Korea’s Cinematic Stagnation Staging

Korea shares continued to decline after brief foreign investor inflows on the North’s reported cyber-attack against Sony Pictures in the US to prevent release of a film comedy about the Great Leader and the Finance Minister’s 2015 economic downgrade with longer-term stagnation warnings. Washington threatened retaliation and China urged a halt to such hacking it is also said to sponsor as nuclear facilities in the South were also recently targeted. The won has tumbled to 1100/dollar in the wake of the yen’s record plunge under additional monetary expansion, with next year’s growth revised to 3 percent on 2 percent inflation and less than 5 percent export increase. To support the currency the central bank has occasionally intervened and relaxed capital inflow controls on derivatives. The benchmark rate has stayed flat on 1 percent November inflation aided by reduced oil import costs. Authorities are wary of further household borrowing with debt approaching $1 trillion, and fiscal stimulus in the latest budget has been relatively ineffective with poor consumer sentiment. The chaebol continue to come under legislative and activist pressure to raise dividends and corporate governance standards although the President has backtracked on her campaign breakup platform and big shareholders were recently stymied by Hyundai Motors $10 billion purchase of Seoul financial district real estate against the wishes of critics like Templeton Funds. Samsung with mixed earnings is facing global investor divestiture demands to boost value as original family owners show little sign of relinquishing control. The business culture of impunity was also tested as sentences were handed down for the ferry sinking claiming hundreds of student lives which families did not consider harsh. The anti-conglomerate thrust has lost momentum as cross-border auto and technology competition intensifies with Japan after Abenomics’ renewed election mandate. The Prime Minister’s ruling coalition shed just a few seats with the weak opposition despite negative Q3 growth and capital spending. The second sales tax rise has now been shelved even with a Moody’s sovereign demotion on the decision, and the 2 percent inflation goal delayed for the medium term. The “third arrow” structural reform elements of the program have leapt to the forefront with the convincing win as the free-trade TPP with the US may gain agricultural and industrial backing after previous negotiation impasse.

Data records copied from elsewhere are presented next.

Compound & Space group & measured & Theory & Result \\
\hline
hexagonal Li$_3$N & P6$_3$/m & Li3N (P6/mmm): density = 1.27 g/cm³ & HSE06 & computed smallest direct gap 0.29 eV; calculated density 1.42 g/cm³; energy relative to the most stable decomposition products 40 meV/atom \\
Cd10P2O4S9F4 & P1 & - & HSE06 & computed smallest direct gap 2.27 eV \\
monoclinic Li$_3$In$_3$SiTe$_4$Se$_4$ & Pc & - & r2SCAN+rVV10 & ΔH$_f$ -0.74 eV atom⁻¹ \\
cubic LiSn$_4$S$_8$ & F-43m & - & r²SCAN & total magnetic moment per atom 0.00 Bohr magnetons per atom \\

First-principles data

zincblende boron phosphide in F-43m; MS1; volume 11.7 Å³/atom; vs experiment: volume = 11.68 Å³/atom (diffraction)
SrB2Se4 in Cccm; PBEsol; volume 21.9 Å³/atom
Calculated properties

We ran HSE06 at r2SCAN's lattice on the Sn_Si–N_i center in silicon-I (charge -1, Cs symmetry, local vibrational mode: the 2nd highest of 3) and found that its harmonic vibrational frequency (64-site supercell, single k-point) is 756 cm-1.
We ran rev-vdW-DF2 on the band of the Hf-O stretch of O bonded to two Al and Hf (mixed with the skeletal bend at Al bonded to six O; Al-O stretch of O bonded to two Al and Hf; one mode per cell) at the reacting site after the step O-H* + HfI4 → O-HfI3* + HI on hydroxyl-covered (0001) face of alpha-Al2O3 with 15.3 bridged OH groups/nm² (1.4 nm² surface cell) (remark: such values missed their lab check in r2SCAN+rVV10; the product may have lower forms) and found that its wave number (harmonic) is 748 cm-1.
When the N_O–F_i center in quartz (silica) [P3_221] (charge 0, C1 symmetry, local vibrational mode: the only one, shared by the defect's N and F, in a phonon gap) is calculated with PBEsol at r2SCAN's lattice (remark: its lab check passed, but had no case like this), the wave number within the harmonic approximation is 981 cm-1.
We ran r2SCAN+rVV10 on the band of the wag of NH2 bonded to Hf and Si (the lower in wavenumber of 2 such; one mode per cell) at the reacting site after the step N-HfCl3* + NH3 → N-HfCl2(NH2)* + HCl (earlier: HfCl4 binds at N-H and loses Cl as HCl) on (0001)-oriented β-Si3N4 with 6.0 NH2 and 6.0 NH surface species per nm² (1.5 nm² surface cell) (remark: such values missed their lab check in r2SCAN+rVV10; the product may have lower forms) and found that its wave number (harmonic) is 861 cm-1.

Calculated properties

Q: What does HSE06 hybrid DFT give for rhombohedral Na₂TlHoBr₆ [R3] (remark: 4f levels left out)?
A: The calculated band gap is 4.89 eV.

Q: What does HSE06 hybrid DFT give for triclinic C₁₅H₁₄N₂O₆ [P-1]?
A: The calculated band gap is 3.03 eV.

Q: What does r2SCAN meta-GGA give for tetragonal Zr₂VGa₂ [P4/mbm]?
A: The calculated band gap is 0.00 eV.

Task: estimate the r2SCAN meta-GGA result for orthorhombic Ni₃Au₂Ga₈ [Cmmm].
Answer: calculated band gap 0.00 eV

Task: estimate the HSE06 hybrid DFT result for orthorhombic Rh₈SnGe₂ [Immm].
Answer: calculated band gap 0.00 eV

Q: What does HSE06 hybrid DFT give for orthorhombic ordered Rb₀.₅K₂.₅OCl [Amm2]?
A: The calculated band gap is 2.32 eV.

Q: What does HSE06 hybrid DFT give for CsSrLaBr6 [P-31c]?
A: The calculated band gap is 5.89 eV.

Task: estimate the HSE06 hybrid DFT result for rhombohedral ordered K₀.₅Li₀.₅CaCl₃ [R3].
Answer: calculated band gap 7.02 eV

| compound | space group | case | method | result | expt. |
|---|---|---|---|---|---|
| monoclinic Cr2Br7Cl | Cm | same cell size and shape as Mo2Br7Cl | r2SCAN | largest single-site spin moment (m_max) 2.809 μB | - |
| tetragonal HfVF6 | I4/mmm | - | PBEsol | largest single-site spin moment (m_max) 2.609 μB | - |
| cubic SrCu3Ge4O12 | Im-3 | same cell size and shape as SrCu3Sn4O12 | HSE06 | largest single-site spin moment (m_max) 0.738 μB | - |
| tetragonal UNI | P4/nmm | - | LDA | largest single-site spin moment (m_max) 1.746 μB | - |
| tetragonal Sr2HfNiO6 | P4/mmm | biaxially strained by -0.75% in the (110) plane | r2SCAN | largest single-site spin moment (m_max) 0.640 μB; strain energy per atom 1.560 meV atom⁻¹; average of the two in-plane principal stresses (tension taken as positive) -2.481 GPa | - |
| hexagonal HoCo3B2 | P6/mmm | - | HISS | largest single-site spin moment (m_max) 3.724 μB | HoCo3B2 (phase not stated): ordered moment = 5.08 μB (for Ho, 4.5 K, neutron diffraction) |
| MgMoF6 | P-31c | -0.8% biaxial strain in the (0001) plane | r2SCAN | largest single-site spin moment (m_max) 1.288 μB; strain energy per atom 0.300 meV atom⁻¹; average of the two in-plane principal stresses (tension taken as positive) -0.480 GPa | - |
| GdCN2F | Cmcm | on the lattice of LaCN2F | r2SCAN+SOC | largest single-site spin moment (m_max) 6.711 μB; largest single-atom μ_orb (magnitude) 0.005 μB | - |
| rhombohedral LiOsCl6 | R-3m | 1 GPa | MGGAC | largest single-site spin moment (m_max) 2.104 μB | - |
| monoclinic SrCaFeN2 | C2/m | -2.25% strain along the [100] axis, no transverse cell relaxation | MS2 | largest single-site spin moment (m_max) 2.642 μB | - |
| rhombohedral PbFeC2O6 | R-3m | - | B1WC | largest single-site spin moment (m_max) 3.664 μB | - |
| monoclinic Mn2GeCl6 | C2/m | same cell size and shape as Mn2GeBr6 | HSE06 | largest single-site spin moment (m_max) 4.594 μB | - |
| orthorhombic LiCuCl3 | Cmc21 | - | HSE06+D3(BJ) | largest single-site spin moment (m_max) 0.654 μB | - |
| rhombohedral FeZnGe2O6 | R3 | - | HSE06 | largest single-site spin moment (m_max) 3.690 μB | - |
| trigonal Rb3ErV2O8 | P-3m1 | same cell size and shape as K3ErV2O8 | PBEsol | largest single-site spin moment (m_max) 2.883 μB | - |
| rhombohedral TlFeCl6 | R-3 | collinear up-up-down state | LDA+U | largest single-site spin moment (m_max) 3.916 μB; energy relative to the FM-initialized state -12.07 meV per Fe atom | - |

China was originally excluded but Washington has revisited the prospect for a bilateral investment treaty as the Republican-led Congress prepares to convene through the remainder of President Obama’s term. The PMI again dipped under 50 as 7 percent GDP growth has surfaced as the official 2015 target despite leaner housing and fixed investment indicators. Producer prices show deflation as the renimbi has slipped 2 percent against the dollar under the wider fluctuation band. Total social financing returned to the RMB 1 trillion monthly mark as the central bank injected liquidity and may further loosen reserve requirements. The Shanghai exchange was buoyed by new retail accounts shifting from shadow wealth products under fire and from bonds subject to tougher disclosure which have choked local government emissions.